— Instructions for the task —
The records beneath should be restated word for word.
#####
Relaxed structures: SrRuO3

Films of SrRuO3 with (001) faces were cut to different thicknesses. Each has the bulk's composition, and bare surfaces. The in-plane lattice was held at the bulk's, and all atoms relaxed.

SrRuO3 (Pnma), spin-polarized, relaxed in PBE:
{"group": "Pnma", "cell": {"a": 5.588, "b": 7.928, "c": 5.605}, "sites": [["O", "4c", 0.0067, 0.75, 0.56], ["O", "8d", 0.2168, 0.5308, 0.2168], ["Ru", "4b", 0, 0, 0.5], ["Sr", "4c", 0.0277, 0.25, 0.996]]}

The (001) surface of SrRuO3 (Pnma), 5.6 Å film, spin-polarized, relaxed in PBE:
20
Lattice="5.588 0 0 0 7.9283 0 0 0 18.2342" pbc="T T F"
O 4.011 4.079 6.663
O 4.011 7.813 6.663
Sr 2.838 1.982 7.292
O 5.568 1.982 7.452
Sr 2.734 5.946 7.673
Ru 5.425 0.045 7.847
Ru 5.425 3.919 7.847
O 0.082 5.946 8.016
O 1.717 0.192 8.64
O 1.717 3.773 8.64
O 4.511 0.192 9.594
O 4.511 3.773 9.594
O 2.876 5.946 10.218
Ru 2.631 0.045 10.387
Ru 2.631 3.919 10.387
Sr 5.528 5.946 10.561
O 2.774 1.982 10.782
Sr 0.044 1.982 10.942
O 1.217 4.079 11.571
O 1.217 7.813 11.571

The (001) surface of SrRuO3 (Pnma), 8.4 Å film, spin-polarized, relaxed in PBE:
30
Lattice="5.588 0 0 0 7.9283 0 0 0 21.0369" pbc="T T F"
O 3.929 3.969 6.685
O 3.929 7.923 6.685
O 0.185 1.982 7.46
Sr 2.773 1.982 7.746
Sr 2.709 5.946 7.656
Ru 5.412 0.048 7.771
Ru 5.412 3.916 7.771
O 0.01 5.946 7.758
O 1.603 0.025 8.835
O 1.603 3.939 8.835
O 4.442 0.312 9.451
O 4.442 3.653 9.451
O 3.041 5.946 10.221
Sr 5.53 5.946 10.314
Ru 2.794 0 10.518
Ru 2.794 3.964 10.518
Sr 0.058 1.982 10.723
O 2.547 1.982 10.816
O 1.146 4.276 11.586
O 1.146 7.617 11.586
O 3.985 3.99 12.202
O 3.985 7.903 12.202
O 5.578 1.982 13.279
Ru 0.176 4.012 13.266
Sr 2.815 5.946 13.291
Ru 0.176 7.88 13.266
Sr 2.879 1.982 13.381
O 5.403 5.946 13.577
O 1.659 0.005 14.352
O 1.659 3.959 14.352

The (001) surface of SrRuO3 (Pnma), 11.2 Å film, spin-polarized, relaxed in PBE:
40
Lattice="5.588 0 0 0 7.9283 0 0 0 23.8396" pbc="T T F"
O 3.938 4.024 6.68
O 3.938 7.868 6.68
O 0.12 1.982 7.444
Sr 2.803 1.982 7.641
Sr 2.665 5.946 7.654
Ru 5.413 0.033 7.778
Ru 5.413 3.931 7.778
O 0.058 5.946 7.854
O 1.618 0.132 8.852
O 1.618 3.833 8.852
O 4.466 0.256 9.47
O 4.466 3.708 9.47
O 2.911 5.946 10.128
Ru 2.8 3.979 10.499
Sr 5.499 5.946 10.492
Ru 2.8 7.913 10.499
Sr 0.221 1.982 10.576
O 2.729 1.982 10.785
O 1.201 4.211 11.689
O 1.201 7.682 11.689
O 3.995 4.211 12.151
O 3.995 7.682 12.151
O 5.523 1.982 13.055
Sr 3.015 1.982 13.264
Ru 0.006 3.979 13.34
Sr 2.705 5.946 13.347
Ru 0.006 7.913 13.34
O 0.117 5.946 13.712
O 1.672 0.256 14.369
O 1.672 3.708 14.369
O 4.412 0.132 14.987
O 4.412 3.833 14.987
O 2.852 5.946 15.985
Ru 2.619 0.033 16.062
Ru 2.619 3.931 16.062
Sr 0.009 1.982 16.198
Sr 5.459 5.946 16.185
O 2.914 1.982 16.395
O 1.144 4.024 17.16
O 1.144 7.868 17.16
Relaxed crystal structures

Ti2Ag (I4/mmm), relaxed in PBEsol:
{"group": "I4/mmm", "cell": {"a": 2.899, "c": 11.854}, "sites": [["Ti", "4e", 0, 0, 0.3285], ["Ag", "2a", 0, 0, 0]]}

Relaxed structures: InSbTe4

Films of InSbTe4 with (010) faces were cut to different thicknesses. Each has the bulk's composition, and bare surfaces. Indices refer to the conventional cell of the ordered crystal (C2/m). The in-plane lattice was held at the bulk's, and all atoms relaxed.

The (010) surface of InSbTe4 (C2/m), 4.3 Å film, relaxed in PBEsol (VASP):
12
Lattice="11.1056 0.0042 0 -0.0844 7.5117 0 0 0 15.1617" pbc="T T F"
Te 6.707 1.605 6.055
Te 4.315 5.911 6.055
Te 2.101 1.533 6.428
Te 8.92 5.983 6.428
Sb -0.042 3.756 7.147
In 5.511 3.758 7.299
In 0 0 7.862
Sb 5.553 0.002 8.014
Te 3.409 2.225 8.734
Te 7.612 5.291 8.734
Te 9.909 2.157 9.107
Te 1.112 5.358 9.107

The (010) surface of InSbTe4 (C2/m), 6.5 Å film, relaxed in PBEsol (VASP):
18
Lattice="11.1056 0.0042 0 -0.0844 7.5117 0 0 0 17.3234" pbc="T T F"
Te 1.233 0.918 6.328
Te 9.789 6.598 6.328
Te 7.076 1.553 6.467
Sb -0.042 3.756 6.539
Te 3.946 5.963 6.467
In 5.511 3.758 6.987
In 0 0 8.662
Sb 5.553 0.002 8.662
Te 3.511 2.224 8.662
Te 9.274 2.751 8.662
Te 1.747 4.765 8.662
Te 7.511 5.291 8.662
In 5.511 3.758 10.336
Sb -0.042 3.756 10.784
Te 7.076 1.553 10.857
Te 3.946 5.963 10.857
Te 1.233 0.918 10.996
Te 9.789 6.598 10.996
#####
— Exercise output —
Relaxed structures: SrRuO3

Films of SrRuO3 with (001) faces were cut to different thicknesses. Each has the bulk's composition, and bare surfaces. The in-plane lattice was held at the bulk's, and all atoms relaxed.

SrRuO3 (Pnma), spin-polarized, relaxed in PBE:
{"group": "Pnma", "cell": {"a": 5.588, "b": 7.928, "c": 5.605}, "sites": [["O", "4c", 0.0067, 0.75, 0.56], ["O", "8d", 0.2168, 0.5308, 0.2168], ["Ru", "4b", 0, 0, 0.5], ["Sr", "4c", 0.0277, 0.25, 0.996]]}

The (001) surface of SrRuO3 (Pnma), 5.6 Å film, spin-polarized, relaxed in PBE:
20
Lattice="5.588 0 0 0 7.9283 0 0 0 18.2342" pbc="T T F"
O 4.011 4.079 6.663
O 4.011 7.813 6.663
Sr 2.838 1.982 7.292
O 5.568 1.982 7.452
Sr 2.734 5.946 7.673
Ru 5.425 0.045 7.847
Ru 5.425 3.919 7.847
O 0.082 5.946 8.016
O 1.717 0.192 8.64
O 1.717 3.773 8.64
O 4.511 0.192 9.594
O 4.511 3.773 9.594
O 2.876 5.946 10.218
Ru 2.631 0.045 10.387
Ru 2.631 3.919 10.387
Sr 5.528 5.946 10.561
O 2.774 1.982 10.782
Sr 0.044 1.982 10.942
O 1.217 4.079 11.571
O 1.217 7.813 11.571

The (001) surface of SrRuO3 (Pnma), 8.4 Å film, spin-polarized, relaxed in PBE:
30
Lattice="5.588 0 0 0 7.9283 0 0 0 21.0369" pbc="T T F"
O 3.929 3.969 6.685
O 3.929 7.923 6.685
O 0.185 1.982 7.46
Sr 2.773 1.982 7.746
Sr 2.709 5.946 7.656
Ru 5.412 0.048 7.771
Ru 5.412 3.916 7.771
O 0.01 5.946 7.758
O 1.603 0.025 8.835
O 1.603 3.939 8.835
O 4.442 0.312 9.451
O 4.442 3.653 9.451
O 3.041 5.946 10.221
Sr 5.53 5.946 10.314
Ru 2.794 0 10.518
Ru 2.794 3.964 10.518
Sr 0.058 1.982 10.723
O 2.547 1.982 10.816
O 1.146 4.276 11.586
O 1.146 7.617 11.586
O 3.985 3.99 12.202
O 3.985 7.903 12.202
O 5.578 1.982 13.279
Ru 0.176 4.012 13.266
Sr 2.815 5.946 13.291
Ru 0.176 7.88 13.266
Sr 2.879 1.982 13.381
O 5.403 5.946 13.577
O 1.659 0.005 14.352
O 1.659 3.959 14.352

The (001) surface of SrRuO3 (Pnma), 11.2 Å film, spin-polarized, relaxed in PBE:
40
Lattice="5.588 0 0 0 7.9283 0 0 0 23.8396" pbc="T T F"
O 3.938 4.024 6.68
O 3.938 7.868 6.68
O 0.12 1.982 7.444
Sr 2.803 1.982 7.641
Sr 2.665 5.946 7.654
Ru 5.413 0.033 7.778
Ru 5.413 3.931 7.778
O 0.058 5.946 7.854
O 1.618 0.132 8.852
O 1.618 3.833 8.852
O 4.466 0.256 9.47
O 4.466 3.708 9.47
O 2.911 5.946 10.128
Ru 2.8 3.979 10.499
Sr 5.499 5.946 10.492
Ru 2.8 7.913 10.499
Sr 0.221 1.982 10.576
O 2.729 1.982 10.785
O 1.201 4.211 11.689
O 1.201 7.682 11.689
O 3.995 4.211 12.151
O 3.995 7.682 12.151
O 5.523 1.982 13.055
Sr 3.015 1.982 13.264
Ru 0.006 3.979 13.34
Sr 2.705 5.946 13.347
Ru 0.006 7.913 13.34
O 0.117 5.946 13.712
O 1.672 0.256 14.369
O 1.672 3.708 14.369
O 4.412 0.132 14.987
O 4.412 3.833 14.987
O 2.852 5.946 15.985
Ru 2.619 0.033 16.062
Ru 2.619 3.931 16.062
Sr 0.009 1.982 16.198
Sr 5.459 5.946 16.185
O 2.914 1.982 16.395
O 1.144 4.024 17.16
O 1.144 7.868 17.16
Relaxed crystal structures

Ti2Ag (I4/mmm), relaxed in PBEsol:
{"group": "I4/mmm", "cell": {"a": 2.899, "c": 11.854}, "sites": [["Ti", "4e", 0, 0, 0.3285], ["Ag", "2a", 0, 0, 0]]}

Relaxed structures: InSbTe4

Films of InSbTe4 with (010) faces were cut to different thicknesses. Each has the bulk's composition, and bare surfaces. Indices refer to the conventional cell of the ordered crystal (C2/m). The in-plane lattice was held at the bulk's, and all atoms relaxed.

The (010) surface of InSbTe4 (C2/m), 4.3 Å film, relaxed in PBEsol (VASP):
12
Lattice="11.1056 0.0042 0 -0.0844 7.5117 0 0 0 15.1617" pbc="T T F"
Te 6.707 1.605 6.055
Te 4.315 5.911 6.055
Te 2.101 1.533 6.428
Te 8.92 5.983 6.428
Sb -0.042 3.756 7.147
In 5.511 3.758 7.299
In 0 0 7.862
Sb 5.553 0.002 8.014
Te 3.409 2.225 8.734
Te 7.612 5.291 8.734
Te 9.909 2.157 9.107
Te 1.112 5.358 9.107

The (010) surface of InSbTe4 (C2/m), 6.5 Å film, relaxed in PBEsol (VASP):
18
Lattice="11.1056 0.0042 0 -0.0844 7.5117 0 0 0 17.3234" pbc="T T F"
Te 1.233 0.918 6.328
Te 9.789 6.598 6.328
Te 7.076 1.553 6.467
Sb -0.042 3.756 6.539
Te 3.946 5.963 6.467
In 5.511 3.758 6.987
In 0 0 8.662
Sb 5.553 0.002 8.662
Te 3.511 2.224 8.662
Te 9.274 2.751 8.662
Te 1.747 4.765 8.662
Te 7.511 5.291 8.662
In 5.511 3.758 10.336
Sb -0.042 3.756 10.784
Te 7.076 1.553 10.857
Te 3.946 5.963 10.857
Te 1.233 0.918 10.996
Te 9.789 6.598 10.996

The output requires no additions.